Wednesday, 27 June 2007: 8:45 AM
Ballroom South (La Fonda on the Plaza)
Thomas W. N. Haine, Johns Hopkins Univ., Baltimore, MD; and P. D. Williams, G. Eyink, and D. Ring
A recent laboratory experiment of Williams, Haine, and Read (2005; JFM) has observed co-existence of inertia-gravity waves (IGWs) and vortical Rossby waves in a rotating two-layer annular fluid. The IGW amplitudes in the experiments show a broadly linear variation with Rossby number in the range 0.050.14, at constant Burger number. We propose and test a dynamical explanation for the source of these IGWs based on the asymptotic renormalization theory of Wirosoetisno, Shepherd, and Temam (2002; JAS), for the limit of small Rossby number. The first-order renormalized equation derived by those authors reduces to quasi-geostrophic dynamics in our case. The renormalized solution also contains a first-order slaved term consisting only of IGWs, however. The IGW amplitudes are controlled by the vortical flow, but they oscillate rapidly in time.
We compute the analogue of this slaved term in the particular configuration of the laboratory experiment using results of a two-layer, quasi-geostrophic numerical model.

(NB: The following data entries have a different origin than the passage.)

Task: estimate the r²SCAN result for InGa3AlSb5 (R3m).
Answer: cell volume per atom 30.2 Å3/atom

Q: What does MS-B86bl give for α-sodium aluminate?
A: The cell volume per atom is 9.7 Å3/atom.

Q: What does HSE give for Ta2Ni4Al3Ga3 (I4/mmm)?
A: The cell volume per atom is 13.3 Å3/atom.

Task: estimate the r²SCAN result for BaSm2O3 (P-3m1).
Answer: cell volume per atom 17.4 Å3/atom

Task: estimate the r2SCAN+rVV10 result for CdHg4SSe4 (I-4m2).
Answer: cell volume per atom 28.2 Å3/atom

Q: What does LDA give for CsYIn2I4Br2 (P1) (+1% [001] uniaxial strain) (remark: doubtful: it relaxed to a cell whose proportions differ from the given one's by over 8%)?
A: The cell volume per atom is 40.3 Å3/atom.

Q: What does r2SCAN+SOC give for CdPbGePAs (P1)?
A: The cell volume per atom is 25.0 Å3/atom.

Q: What does GGA-PBEsol give for NaCaSb (F-43m)?
A: The cell volume per atom is 32.4 Å3/atom.

Q: What does EAM (force field) give for ZrNiCuAl (F-43m)?
A: The cell volume per atom is 15.0 Å3/atom.

Task: estimate the LDA result for AuCuCoSn (P3m1) (at a pressure of 5 GPa).
Answer: cell volume per atom 15.6 Å3/atom

Q: What does r²SCAN give for zinc-blende cobalt mononitride?
A: The cell volume per atom is 9.4 Å3/atom.

Q: What does GGA-PBEsol give for CaCuAl (P4/nmm)?
A: The cell volume per atom is 20.2 Å3/atom.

DFT results

tetragonal HfZrSi2O8 [I-4]
functional: DFT-PBEsol
volume: 10 Å³/atom

rhombohedral KMg4Sb3 [R-3m], +3% equibiaxial strain in (0001)
functional: DFT-PBEsol
volume: 31 Å³/atom

rhombohedral NaSbSe2 [R-3m], -1.5% equibiaxial strain in (11-20)
functional: DFT (r2SCAN)
volume: 25 Å³/atom

B2 NiMn [Pm-3m], +4.5% uniaxial strain along [111]
functional: MEAM (force field)
volume: 12 Å³/atom
lab value: unstrained NiMn (Pm-3m): volume 13.23 Å³/atom (diffraction)

Ti2SSe3 [P-3m1]
functional: DFT (LDA)
volume: 19 Å³/atom

monoclinic Ga3Al2N4P [Cm], +2% equibiaxial strain in (010)
functional: HISS
volume: 13 Å³/atom

trigonal Cs6OTe2 [P-3m1]
functional: PBEsol+D4
volume: 40 Å³/atom

GaAl2P3 [C2221]
functional: DFT (r2SCAN)
volume: 20 Å³/atom

orthorhombic NbNi2 [Cmcm], +0.8% equibiaxial strain in (001)
functional: hybrid DFT (HSE06)
volume: 13 Å³/atom

tetragonal Mg3Pt2In [P4/mmm]
functional: DFT (r2SCAN)
volume: 18 Å³/atom

rhombohedral Li3CuCl4 [R3m]
functional: DFT (r2SCAN)
volume: 20 Å³/atom

monoclinic GeSnSe2 [C2/m]
functional: PET-OMAD-S (machine-learned potential)
volume: 24 Å³/atom

rhombohedral Ir4Bi4TeSe3 [R3]
functional: PET-OMAD-S (machine-learned potential)
volume: 21 Å³/atom

tetragonal Mg2SnSiN4 [I-42m], under uniaxial strain of -1.5% in the [100] direction
functional: DFT (r2SCAN)
volume: 12 Å³/atom

Y3SiC [Pm-3m]
functional: hybrid DFT (HSE06)
volume: 22 Å³/atom

KAgRbIrH6 [F-43m]
functional: DFT (r2SCAN)
volume: 14 Å³/atom

Sn2Pb2SSe3 [R3m]
functional: HSEsol
volume: 27 Å³/atom

B20 NiSi [P213], -3% equibiaxial strain in (001)
functional: SCAN+rVV10
volume: 11 Å³/atom
lab value: unstrained NiSi (Pnma): volume 12.10 Å³/atom (diffraction)

tetragonal HfNi6Sb [P4/mmm]
functional: PET-OMat-S (machine-learned potential)
volume: 13 Å³/atom

tetragonal Ga4N2PAs [I-42m]
functional: HISS
volume: 16 Å³/atom

monoclinic CsSnH [P21/m]
functional: vdW-DF-C09
volume: 32 Å³/atom

tetragonal Ba4H4At3Cl [I4mm]
functional: DFT (r2SCAN)
volume: 30 Å³/atom

rhombohedral Na3AuSe2 [R-3c]
functional: WC
volume: 26 Å³/atom

trigonal Mo4W5 [P-3m1]
functional: r²SCAN+SOC
volume: 16 Å³/atom

tetragonal MgCd2Be2Te5 [I-4m2]
functional: vdW-DF3-opt2
volume: 29 Å³/atom

Föppl-structure LiO
functional: PET-OMat-S (machine-learned potential)
volume: 8 Å³/atom
lab value: volume 8.47 Å³/atom (diffraction)

cubic perovskite SrFeO3 [Pm-3m], +4.5% uniaxial strain along [001]
functional: DFT-PBEsol
volume: 11 Å³/atom

SrMgZn [P4/nmm]
functional: DFT (LDA)
volume: 25 Å³/atom

NaAg4Cl5 [I4/mmm], +1.5% uniaxial strain along [001]
functional: PET-MAD-S 1.6+D3(BJ) (machine-learned potential)
volume: 21 Å³/atom

ZrAu5P [P4/mmm]
functional: r²SCAN+SOC
volume: 19 Å³/atom

tetragonal GeSi2 [I41/amd], under uniaxial strain of -1% in the [100] direction
functional: DFT (r2SCAN)
volume: 21 Å³/atom

Ga2Al3P3As2 [R3m], +1% biaxial strain in the (0001) plane
functional: r²SCAN+rVV10
volume: 22 Å³/atom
Simulation summary

crystal & space group & case & theory & remark & maximum zone-center phonon frequency (no LO-TO splitting) [cm⁻¹] \\
\hline
Sn2SiGe2 & R3m & at 4 GPa & PET-OMat-S (machine-learned potential) & without LO-TO splitting & 378 \\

Calculated properties

As2 Ca1 Ga2 O7 (R32), neutral O_i, 36-atom cell, from the pure elements by SevenNet-0+D3(BJ) (machine-learned potential) => defect formation energy -1.2 eV
In3 O2 Y9 (P-3m1), neutral Vac_Y (14-fold site), 28-atom cell, from the pure elements by hybrid DFT (HSE06) (remark: doubtful: it includes the strain energy of another functional's geometry) => defect formation energy 0.9 eV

| Formula | Space group | System | Functional | Remark | top zone-centre optical mode [1/cm] |
|---|---|---|---|---|---|
| InGa6As7 | R3m | - | PET-OMat-S (machine-learned potential) | without LO-TO splitting | 259 |
| YSc2S3 | P-3m1 | - | MACE-MPA-0 (machine-learned potential) | without LO-TO splitting | 277 |
| hexagonal ZrPo | P6₃/mmc, #194 | +1% uniaxial deformation along [11̄00] | DFT (LDA) | without LO-TO splitting | 174 |
| orthorhombic Ti₃Ni₅ | Cmmm, #65 | - | MACE-MPA-0 (machine-learned potential) | doubtful: it relaxed to a cell whose proportions differ from the given one's by over 8%; without LO-TO splitting | 270 |
| tetragonal ZrMn₂P₂ | I4/mmm, #139 | - | SevenNet-l3i5 (machine-learned potential) | doubtful: it relaxed to a cell whose proportions differ from the given one's by over 8%; without LO-TO splitting | 397 |
| orthorhombic ScCuO₃ | Pbcm, #57 | - | MACE-MPA-0 (machine-learned potential) | without LO-TO splitting | 667 |
| C18H10Te4 | P-1 | - | r2SCAN+D3(BJ) | without LO-TO splitting | 3207 |
| tetragonal ZnAl₂HfN₄ | I4̄2m, #121 | - | PET-MAD-S 1.6 (machine-learned potential) | without LO-TO splitting | 743 |
| orthorhombic AuCu₅Sn₂ | Pmm2, #25 | - | SevenNet-l3i5 (machine-learned potential) | without LO-TO splitting | 198 |
| Ti2MoAl | P4/mmm | - | MACE-MPA-0 (machine-learned potential) | without LO-TO splitting | 268 |
| Ni2AgCuIn2 | P-6m2 | - | DFT (PBEsol) | without LO-TO splitting | 234 |
| Ag7Pb3 | C2/m | - | SevenNet-0 (machine-learned potential) | without LO-TO splitting | 108 |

Computed values

crystal	symmetry	system	functional	electron band mass [m_e]
trigonal Al2 O6 Sc1 Y1	P-3m1	(0001) plane strained biaxially by -1%	PBE	0.42
NaLiP2Se4	Cm	on the lattice of NaLiAs2Se4	PBEsol+D3	0.10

Calculated properties

At the r²SCAN level, monoclinic TiCaGeO5 (C2/c) shows an average volume per atom of 12.1 Å3/atom. According to HSE06 with spin-orbit coupling, shandite-type Tl2Pd3S2 has a HSE06 energy gap without minus with spin-orbit interaction of 0.00 eV. At the r²SCAN level, rhombohedral Ni7Th2 (R-3m) shows an E_form of -0.38 eV/atom. According to r²SCAN, monoclinic ReMnPb2O6 (C2/m) has a magnetic moment per atom of 0.40 μB per atom. At the r²SCAN level, cubic Bi3Sr (Pm-3m) shows a ρ_calc of 9.20 g/cm^3, an energy above the lowest-energy combination of other phases of 54 meV/atom, a cohesive energy (E_coh) of 2.63 eV/atom and a density of states at the Fermi level of 0.44 per eV per atom. According to r²SCAN, tetragonal NiTc2U (I4/mmm) has an E_form of 0.07 eV/atom. At the HSE level, orthorhombic AgCaPO4 (Cmcm) shows a theoretical electronic band gap of 3.79 eV. At the HSE level, monoclinic K3SiTe3 (C2/m) shows a theoretical minimum vertical gap between the valence and conduction bands of 2.88 eV and a theoretical band gap including spin-orbit coupling of 2.54 eV. At the r²SCAN level, YHf3N4 (Cmmm) shows a ρ_calc of 11.57 g/cm^3, a cohesive energy (E_coh) of 7.20 eV/atom and a density of states at the Fermi level of 0.26 per eV per atom. At the r²SCAN level, TaNi7 (P-6m2) shows a magnetic moment per atom of 0.00 μB per atom. At the r²SCAN level, Tb3NbO7 (Cmcm) shows an incompressibility of 154 GPa. At the GGA-PBEsol level, the (101) face of orthorhombic WSn7O16 (Immm) shows a specific surface energy of 0.88 J/m2.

There is good overall agreement with the location and amplitude of the slaved IGWs and the laboratory IGWs, although there are differences in detail. This good agreement strongly suggests that the laboratory waves are slaved to the vortical flow. On this basis, we extrapolate the energy emission into slaved IGWs seen in the experiments to the global ocean energy budget exploiting the Rossby and Burger number scalings implied by the asymptotic theory. We estimate the flux from the balanced mesoscale circulation into IGWs may reach O(1 TW), albeit with substantial uncertainty. This finding suggests that mesoscale energy leakage through slaved IGWs may represent a non-negligible contribution to the global energy budget.